• EXPLORE THE MATERIAL:
1. According to the text on change in Cameroon below, for how long has Biyaism been institutionalized into every sector of daily life?
2. Decide whether each statement agrees with the text on change in Cameroon, answering yes or no and quoting the deciding words. The statements are that (a) removing Biya is enough to remake Cameroon, (b) individuals with the will for change can bring it about without the political will, and (c) the writer admits to having made excuses for not fighting.

A mass revolution requires a re-examination of our inner self. The individual will for change super cedes the political will. When as individuals we have that will to instigate change, even if the political will is not there we can force that change to come. The change we crave for in Cameroon is not about changing Biya or the president. It is about changing the institution of the president, over hauling the entire political machinery. Biyaism for 25 years has been institutionalized into every sector of daily life in Cameroon. To remake Cameroon requires not only removing Biya but removing all the tenets and relics of the system. The present war should not just be about Biya but more about eradicating Biyaism because if we only take out Biya, Biyaism might endure even long after he's gone.

I accept the fact that as Cameroonian I have allowed my frustration with the system to over ride my zeal and motivation to fight. I accept that I have resorted to inexplicable excuses why I don't have to fight. Yet I come to understand that a wise man must not wait until his back is against the wall to start fighting. By the time you get to that wall, you might not even have room to move your fist.

Can you have omelets with breaking the eggs? You cannot build a house without a foundation. It is either we destroy to reconstruct or we let the house collapse on us and kill us. If we want a better Cameroon let us get ready to cut down the baobabs of corruption, the irokos of electoral fraud, and the mahoganies of manipulation. For those who want to build a better Cameroon, let us get ready to dig up the foundations of mal-governance.

• GIVEN MATERIAL:
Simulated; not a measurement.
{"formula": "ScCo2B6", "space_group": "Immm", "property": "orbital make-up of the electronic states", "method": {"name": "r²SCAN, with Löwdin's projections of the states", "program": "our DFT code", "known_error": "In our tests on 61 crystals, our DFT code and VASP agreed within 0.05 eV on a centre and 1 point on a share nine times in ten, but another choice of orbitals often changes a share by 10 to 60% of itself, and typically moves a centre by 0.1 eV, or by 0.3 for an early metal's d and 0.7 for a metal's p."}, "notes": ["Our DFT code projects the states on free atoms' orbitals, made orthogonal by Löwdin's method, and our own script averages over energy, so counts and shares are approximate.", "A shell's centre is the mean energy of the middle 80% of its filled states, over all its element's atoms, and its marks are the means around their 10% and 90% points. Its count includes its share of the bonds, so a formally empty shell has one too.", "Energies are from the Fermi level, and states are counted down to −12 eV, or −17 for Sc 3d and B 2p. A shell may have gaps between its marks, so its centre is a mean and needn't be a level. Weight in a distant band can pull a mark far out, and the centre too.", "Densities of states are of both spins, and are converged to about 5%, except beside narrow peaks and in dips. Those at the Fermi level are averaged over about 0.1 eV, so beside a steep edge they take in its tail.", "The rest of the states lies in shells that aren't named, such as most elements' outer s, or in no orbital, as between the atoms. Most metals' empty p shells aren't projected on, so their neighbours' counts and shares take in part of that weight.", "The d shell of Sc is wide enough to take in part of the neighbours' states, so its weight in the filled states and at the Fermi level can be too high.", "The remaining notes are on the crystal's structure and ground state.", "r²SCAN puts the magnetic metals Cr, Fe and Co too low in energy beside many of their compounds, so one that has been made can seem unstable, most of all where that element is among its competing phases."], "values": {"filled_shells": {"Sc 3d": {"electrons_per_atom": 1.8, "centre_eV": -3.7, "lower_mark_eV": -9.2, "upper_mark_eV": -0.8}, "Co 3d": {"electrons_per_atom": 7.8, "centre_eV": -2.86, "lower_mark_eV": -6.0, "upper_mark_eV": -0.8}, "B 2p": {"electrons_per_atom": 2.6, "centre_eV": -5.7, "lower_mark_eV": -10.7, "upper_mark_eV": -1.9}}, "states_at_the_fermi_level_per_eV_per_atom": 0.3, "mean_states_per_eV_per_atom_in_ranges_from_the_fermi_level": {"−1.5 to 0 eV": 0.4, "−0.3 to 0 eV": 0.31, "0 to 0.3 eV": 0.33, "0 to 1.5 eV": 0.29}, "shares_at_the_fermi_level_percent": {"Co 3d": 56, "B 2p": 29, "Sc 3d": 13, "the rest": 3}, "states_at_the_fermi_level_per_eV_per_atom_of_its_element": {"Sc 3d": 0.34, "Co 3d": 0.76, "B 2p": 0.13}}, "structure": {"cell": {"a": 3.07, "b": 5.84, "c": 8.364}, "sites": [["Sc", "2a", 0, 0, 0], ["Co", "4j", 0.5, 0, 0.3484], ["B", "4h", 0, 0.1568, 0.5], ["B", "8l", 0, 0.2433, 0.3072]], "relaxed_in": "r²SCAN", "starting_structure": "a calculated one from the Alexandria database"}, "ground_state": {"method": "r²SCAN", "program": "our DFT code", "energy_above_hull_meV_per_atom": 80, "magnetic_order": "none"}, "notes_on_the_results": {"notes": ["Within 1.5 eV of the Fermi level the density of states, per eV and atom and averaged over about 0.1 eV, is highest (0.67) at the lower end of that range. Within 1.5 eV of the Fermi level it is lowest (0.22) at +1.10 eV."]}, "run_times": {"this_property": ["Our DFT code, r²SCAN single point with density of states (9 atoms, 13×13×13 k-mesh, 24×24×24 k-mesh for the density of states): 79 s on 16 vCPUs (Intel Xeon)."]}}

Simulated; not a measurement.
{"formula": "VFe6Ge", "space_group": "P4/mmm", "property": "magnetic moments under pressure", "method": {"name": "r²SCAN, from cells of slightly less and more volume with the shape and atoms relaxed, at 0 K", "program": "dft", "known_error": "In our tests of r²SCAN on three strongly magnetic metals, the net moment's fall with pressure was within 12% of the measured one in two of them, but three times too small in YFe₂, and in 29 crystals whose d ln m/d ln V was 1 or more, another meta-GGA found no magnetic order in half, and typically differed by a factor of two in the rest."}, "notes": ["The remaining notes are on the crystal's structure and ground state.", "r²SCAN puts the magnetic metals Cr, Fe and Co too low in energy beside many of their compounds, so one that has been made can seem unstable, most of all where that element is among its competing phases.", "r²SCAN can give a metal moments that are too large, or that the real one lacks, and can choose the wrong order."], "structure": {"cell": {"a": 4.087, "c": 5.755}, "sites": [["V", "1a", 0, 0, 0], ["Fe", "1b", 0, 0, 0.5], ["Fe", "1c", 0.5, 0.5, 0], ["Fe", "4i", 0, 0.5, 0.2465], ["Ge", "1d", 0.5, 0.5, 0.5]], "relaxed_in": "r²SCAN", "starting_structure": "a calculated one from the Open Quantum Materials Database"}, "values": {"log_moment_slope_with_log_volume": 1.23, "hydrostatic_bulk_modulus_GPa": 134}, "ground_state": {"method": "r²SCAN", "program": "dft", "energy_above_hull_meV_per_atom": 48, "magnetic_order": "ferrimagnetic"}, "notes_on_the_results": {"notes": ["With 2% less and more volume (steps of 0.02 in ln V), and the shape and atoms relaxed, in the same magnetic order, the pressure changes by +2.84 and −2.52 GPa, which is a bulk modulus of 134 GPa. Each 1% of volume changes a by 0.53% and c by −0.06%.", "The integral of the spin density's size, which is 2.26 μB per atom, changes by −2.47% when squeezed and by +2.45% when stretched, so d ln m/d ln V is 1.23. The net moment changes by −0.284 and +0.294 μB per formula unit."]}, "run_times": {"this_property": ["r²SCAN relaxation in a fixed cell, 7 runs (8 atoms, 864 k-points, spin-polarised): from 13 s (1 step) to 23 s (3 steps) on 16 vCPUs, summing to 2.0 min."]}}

• REPLIES:
1. Biyaism has been institutionalized for 25 years.

2.
(a) No. The text says, "To remake Cameroon requires not only removing Biya but removing all the tenets and relics of the system."
(b) Yes. The text says that "even if the political will is not there we can force that change to come."
(c) Yes. The text says, "I accept that I have resorted to inexplicable excuses why I don't have to fight."